Roderick James McIntosh, Ph.D., University of Cambridge. Clayton Stephenson Emeritus Professor of Anthropology at Yale University (New Haven, CT), Curator of Anthropology at the Peabody Museum, New Haven, and Honorary Distinguished Professor of Archaeology at the University of Pretoria (South Africa)(Department of Anthropology and Archaeology)
Major interests are in African and Old World comparative prehistory, intellectual history of prehistoric archaeology, ethnicity and specialization and the origin of authority in complex society, urbanism, geomorphology and palaeoclimate, international art market, prehistoric symbols and ideology. McIntosh was involved in the birthing of the first bi-laterial accord banning the import of antiquities into a “market” nation (USA) from a “source” nation (Mali). For the past thirty-five years he has looked comparatively at the urban landscapes of the great Niger and Senegal floodplains, including co-directorship of investigations at Jenne-jeno, sub-Saharan Africa’s oldest city.

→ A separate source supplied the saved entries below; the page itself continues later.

Task: estimate the ML-r²SCAN+rVV10 with HSE06 band edges result for I41/amd HfSiO4(100) on I-42d CuGaS2(110).
Answer: valence-band offset (HfSiO4 minus CuGaS2) -3.50 eV

Task: estimate the ML-r²SCAN+rVV10 with HSE06 band edges result for R-3m NiBr2(0001) on F-43m HfPdSn(110).
Answer: valence-band offset (NiBr2 minus HfPdSn) -1.96 eV

Q: What does ML-r²SCAN+rVV10 with HSE06 band edges give for a cubic GaP(110)/cubic BaS(110) junction, lattice match 3?
A: The valence-band offset (GaP minus BaS) is 1.35 eV.

Q: What does ML-r²SCAN+rVV10 with HSE06 band edges give for a SiC(110) [F-43m]/tetragonal Ag4SiO4(101) junction?
A: The valence-band offset (SiC minus Ag4SiO4) is 0.30 eV.

Task: estimate the ML-r²SCAN+rVV10 with HSE06 band edges result for a monoclinic La2Si2O7(011)/orthorhombic InS(100) junction, lattice match 2.
Answer: valence-band offset (La2Si2O7 minus InS) 0.35 eV

Q: What does ML-r²SCAN+rVV10 with HSE06 band edges give for a trigonal HfS2(0001)/cubic GaP(110) junction?
A: The valence-band offset (HfS2 minus GaP) is -1.02 eV.

Q: What does ML-r²SCAN+rVV10 with HSE06 band edges give for an orthorhombic GeS(100)/tetragonal Ca4Sb2O(001) junction, lattice match 2?
A: The valence-band offset (GeS minus Ca4Sb2O) is -0.84 eV.

Q: What does ML-r²SCAN+rVV10 with HSE06 band edges give for an orthorhombic MgSiN2(010)/hexagonal CdSe(10-10) junction?
A: The valence-band offset (MgSiN2 minus CdSe) is -1.05 eV.

Task: estimate the ML-r²SCAN+rVV10 with HSE06 band edges result for a cubic GaP(110)/cubic NiO(100) junction.
Answer: valence-band offset (GaP minus NiO) 0.46 eV

Q: What does ML-r²SCAN+rVV10 with HSE06 band edges give for Pnma Sr2Si(001) on I-42d CuBS2(110)?
A: The valence-band offset (Sr2Si minus CuBS2) is 1.54 eV.

Q: What does ML-r²SCAN+rVV10 with HSE06 band edges give for a rhombohedral Cs2O(0001)/cubic RbHgF3(110) junction?
A: The valence-band offset (Cs2O minus RbHgF3) is 1.88 eV.

Task: estimate the ML-r²SCAN+rVV10 with HSE06 band edges result for P43212 ZnP2(001) on Ia-3 Lu2O3(100).
Answer: valence-band offset (ZnP2 minus Lu2O3) 2.40 eV

Q: What does ML-r²SCAN+rVV10 with HSE06 band edges give for a cubic PbS(100)/orthorhombic BaCu4S3(011) junction?
A: The valence-band offset (PbS minus BaCu4S3) is -0.05 eV.

Q: What does ML-r²SCAN+rVV10 with HSE06 band edges give for Fd-3m CoCr2O4(111) on Fm-3m CaF2(111), fit 2?
A: The valence-band offset (CoCr2O4 minus CaF2) is 4.24 eV.

Q: What does ML-r²SCAN+rVV10 with HSE06 band edges give for I4/mmm Sr2ZnN2(001) on P-3m1 CaMg2As2(10-11), fit 2?
A: The valence-band offset (Sr2ZnN2 minus CaMg2As2) is -0.47 eV.

Task: estimate the ML-r²SCAN+rVV10 with HSE06 band edges result for a tetragonal FeF2(110)/orthorhombic ZnCl2(010) junction.
Answer: valence-band offset (FeF2 minus ZnCl2) 2.48 eV

Task: estimate the ML-r²SCAN+rVV10 with HSE06 band edges result for a rhombohedral CaSnF6(01-12)/trigonal BaMg2Bi2(0001) junction, lattice match 2.
Answer: valence-band offset (CaSnF6 minus BaMg2Bi2) -7.25 eV

Q: What does ML-r²SCAN+rVV10 with HSE06 band edges give for a tetragonal Cu2CdSiTe4(110)/monoclinic SrBiO3(10-1) junction?
A: The valence-band offset (Cu2CdSiTe4 minus SrBiO3) is 0.43 eV.

Task: estimate the ML-r²SCAN+rVV10 with HSE06 band edges result for a rhombohedral YOF(0001)/cubic CdF2(111) junction.
Answer: valence-band offset (YOF minus CdF2) 2.12 eV

Task: estimate the ML-r²SCAN+rVV10 with HSE06 band edges result for a hexagonal Li3N(10-10)/cubic Rb2Te(111) junction.
Answer: valence-band offset (Li3N minus Rb2Te) 1.20 eV

Q: What does ML-r²SCAN+rVV10 with HSE06 band edges give for a cubic ThO2(110)/orthorhombic ZnCl2(110) junction?
A: The valence-band offset (ThO2 minus ZnCl2) is 0.54 eV.

Task: estimate the ML-r²SCAN+rVV10 with HSE06 band edges result for a trigonal ThCu2P2(0001)/orthorhombic NdBO3(011) junction (remark: 4f levels left out).
Answer: valence-band offset (ThCu2P2 minus NdBO3) 2.48 eV

Task: estimate the ML-r²SCAN+rVV10 with HSE06 band edges result for R-3m KErTe2(10-14) on R-3 CaPtF6(01-12), fit 3 (remark: 4f levels left out).
Answer: valence-band offset (KErTe2 minus CaPtF6) 3.83 eV

Task: estimate the ML-r²SCAN+rVV10 with HSE06 band edges result for a rhombohedral Al2O3(01-12)/tetragonal AgTaF6(001) junction.
Answer: valence-band offset (Al2O3 minus AgTaF6) 1.44 eV

Q: What does ML-r²SCAN+rVV10 with HSE06 band edges give for an orthorhombic Ca2Si(100)/cubic AgSbF6(100) junction?
A: The valence-band offset (Ca2Si minus AgSbF6) is 3.36 eV.

Q: What does ML-r²SCAN+rVV10 with HSE06 band edges give for I-42d CuBS2(110) on Pbca HfO2(010), fit 2?
A: The valence-band offset (CuBS2 minus HfO2) is 3.08 eV.

Task: estimate the ML-r²SCAN+rVV10 with HSE06 band edges result for a cubic AlP(110)/orthorhombic LaGaO3(001) junction.
Answer: valence-band offset (AlP minus LaGaO3) 3.01 eV

Task: estimate the ML-r²SCAN+rVV10 with HSE06 band edges result for a tetragonal KN3(112)/cubic SrTiO3(100) junction.
Answer: valence-band offset (KN3 minus SrTiO3) 0.20 eV

Q: What does ML-r²SCAN+rVV10 with HSE06 band edges give for a monoclinic InNbO4(010)/cubic ZnS(100) junction?
A: The valence-band offset (InNbO4 minus ZnS) is -1.94 eV.

Task: estimate the ML-r²SCAN+rVV10 with HSE06 band edges result for a cubic ZnTe(110)/tetragonal LaOF(101) junction, lattice match 2.
Answer: valence-band offset (ZnTe minus LaOF) 2.53 eV

Task: estimate the ML-r²SCAN+rVV10 with HSE06 band edges result for a cubic SrO(100)/tetragonal BaWO4(001) junction.
Answer: valence-band offset (SrO minus BaWO4) 2.12 eV

Q: What does ML-r²SCAN+rVV10 with HSE06 band edges give for I-42d SiO2(101) on P63/mmc MoTe2(0001)?
A: The valence-band offset (SiO2 minus MoTe2) is -4.40 eV.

At the ML-r2SCAN+rVV10 with HSE06 band edges level, Ca(111) on LaScO3(010) (orthorhombic perovskite structure) shows an n-type Schottky barrier of 1.59 eV.
At the ML-r2SCAN+rVV10 with HSE06 band edges level, Cu(001) on ZnWO4(010) (wolframite structure) shows an n-type Schottky barrier of 0.53 eV.
At the ML-r2SCAN+rVV10 with HSE06 band edges level, TiN(001) on ZrO2(001) (baddeleyite structure) shows an n-type Schottky barrier of 0.87 eV.
According to ML-r2SCAN+rVV10 with HSE06 band edges, CuPd(110) on a Ta<sub>3</sub>N<sub>5</sub>(110) substrate has an n-type Schottky barrier of 0.62 eV.
According to ML-r2SCAN+rVV10 with HSE06 band edges, W(110) on a LaAlO<sub>3</sub>(10−14) substrate has an n-type Schottky barrier of 1.35 eV.
At the ML-r2SCAN+rVV10 with HSE06 band edges level, Pb(001) on an YTaO<sub>4</sub>(010) substrate shows an n-type Schottky barrier of 1.06 eV.
At the ML-r2SCAN+rVV10 with HSE06 band edges level, Pt(001) on SnO2(100) (rutile structure) shows an n-type Schottky barrier of 0.15 eV.
At the ML-r2SCAN+rVV10 with HSE06 band edges level, Ag(001) on GaPO4(01−12) (berlinite structure) shows an n-type Schottky barrier of 2.44 eV.
According to ML-r2SCAN+rVV10 with HSE06 band edges, Co(0001) on a CdF<sub>2</sub>(110) substrate has an n-type Schottky barrier of 0.65 eV.
At the ML-r2SCAN+rVV10 with HSE06 band edges level, CuZn(110) on MgAl2O4(001) (spinel structure) shows an n-type Schottky barrier of 3.49 eV.
At the ML-r2SCAN+rVV10 with HSE06 band edges level, Sn(100) on a Ta<sub>3</sub>N<sub>5</sub>(011) substrate shows an n-type Schottky barrier of 0.00 eV.
According to ML-r2SCAN+rVV10 with HSE06 band edges, Ir(001) on Sr2TiO4(001) (K2NiF4 structure) has an n-type Schottky barrier of 0.70 eV.
At the ML-r2SCAN+rVV10 with HSE06 band edges level, CoAl(110) on a WO<sub>3</sub>(010) substrate shows an n-type Schottky barrier of -0.10 eV.
According to ML-r2SCAN+rVV10 with HSE06 band edges, Ce(001) on ZrO2(−111) (baddeleyite structure) has an n-type Schottky barrier of 0.88 eV.
At the ML-r2SCAN+rVV10 with HSE06 band edges level, Cu3Au(111) on Bi2O3(010) (bismite structure) shows an n-type Schottky barrier of 1.33 eV.
According to ML-r2SCAN+rVV10 with HSE06 band edges, Rh(111) on a ZnWO<sub>4</sub>(010) substrate has an n-type Schottky barrier of 0.81 eV.
According to ML-r2SCAN+rVV10 with HSE06 band edges, CoAl(110) on SiO2(0001) (quartz structure) has an n-type Schottky barrier of 2.91 eV.
At the ML-r2SCAN+rVV10 with HSE06 band edges level, Ga(010) on a Li<sub>2</sub>O(111) substrate shows an n-type Schottky barrier of 5.30 eV.
According to ML-r2SCAN+rVV10 with HSE06 band edges, Pt(111) on a LiTaO<sub>3</sub>(11−20) substrate has an n-type Schottky barrier of 2.08 eV.
At the ML-r2SCAN+rVV10 with HSE06 band edges level, Pt3Sn(111) on CdF2(110) (fluorite structure) shows an n-type Schottky barrier of 1.22 eV.
At the ML-r2SCAN+rVV10 with HSE06 band edges level, Rh(111) on C(111) (diamond structure) shows an n-type Schottky barrier of 4.01 eV.
According to ML-r2SCAN+rVV10 with HSE06 band edges, RuAl(110) on a SnO<sub>2</sub>(110) substrate has an n-type Schottky barrier of -0.24 eV.
At the ML-r2SCAN+rVV10 with HSE06 band edges level, Li(110) on a MgWO<sub>4</sub>(010) substrate shows an n-type Schottky barrier of 0.42 eV.
At the ML-r2SCAN+rVV10 with HSE06 band edges level, Pd(111) on a rutile-type GeO<sub>2</sub>(110) substrate shows an n-type Schottky barrier of 0.92 eV.
At the ML-r2SCAN+rVV10 with HSE06 band edges level, Tl(0001) on a Ta<sub>2</sub>O<sub>5</sub>(100) substrate shows an n-type Schottky barrier of 0.36 eV.
According to ML-r2SCAN+rVV10 with HSE06 band edges, Pd(111) on a BaO-ended BaTiO<sub>3</sub>(001) substrate has an n-type Schottky barrier of 2.38 eV.
According to ML-r2SCAN+rVV10 with HSE06 band edges, Cu(001) on a ZnTiO<sub>3</sub>(0001) substrate has an n-type Schottky barrier of 1.83 eV.
At the ML-r2SCAN+rVV10 with HSE06 band edges level, Sn(100) on a ZrSiO<sub>4</sub>(101) substrate shows an n-type Schottky barrier of 2.75 eV.
According to ML-r2SCAN+rVV10 with HSE06 band edges, Al(111) on a PbF<sub>2</sub>(110) substrate has an n-type Schottky barrier of 1.77 eV.
According to ML-r2SCAN+rVV10 with HSE06 band edges, Mo(110) on a CuAlO<sub>2</sub>(01−12) substrate has an n-type Schottky barrier of 1.82 eV.
At the ML-r2SCAN+rVV10 with HSE06 band edges level, Zn(0001) on a LiF(001) substrate shows an n-type Schottky barrier of 5.94 eV.
According to ML-r2SCAN+rVV10 with HSE06 band edges, Nb(110) on a Si<sub>2</sub>N<sub>2</sub>O(110) substrate has an n-type Schottky barrier of 3.62 eV.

Future fieldwork will concern the palaeoclimate, floodplain dynamics, and rise and fall of cities in the now “dead” delta of the Niger, the Méma of Mali. Plans also to take samples for archaeomagnetism dating from Peru, South Africa, and (continuing) from Senegal and Mali. These samples are for his new archaeomagnetism dating laboratory, with the capacity for high-resolution dates from archaeological contexts and to provide magnetic intensity data to field models of the changing intensity of the Earth’s magnetic field.
McIntosh has been a Guggenheim Fellow, twice a Fulbright Senior Fellow (Senegal and Mali), and has held a fellowship at the Center for Advanced Study in the Behavioral Sciences (Stanford).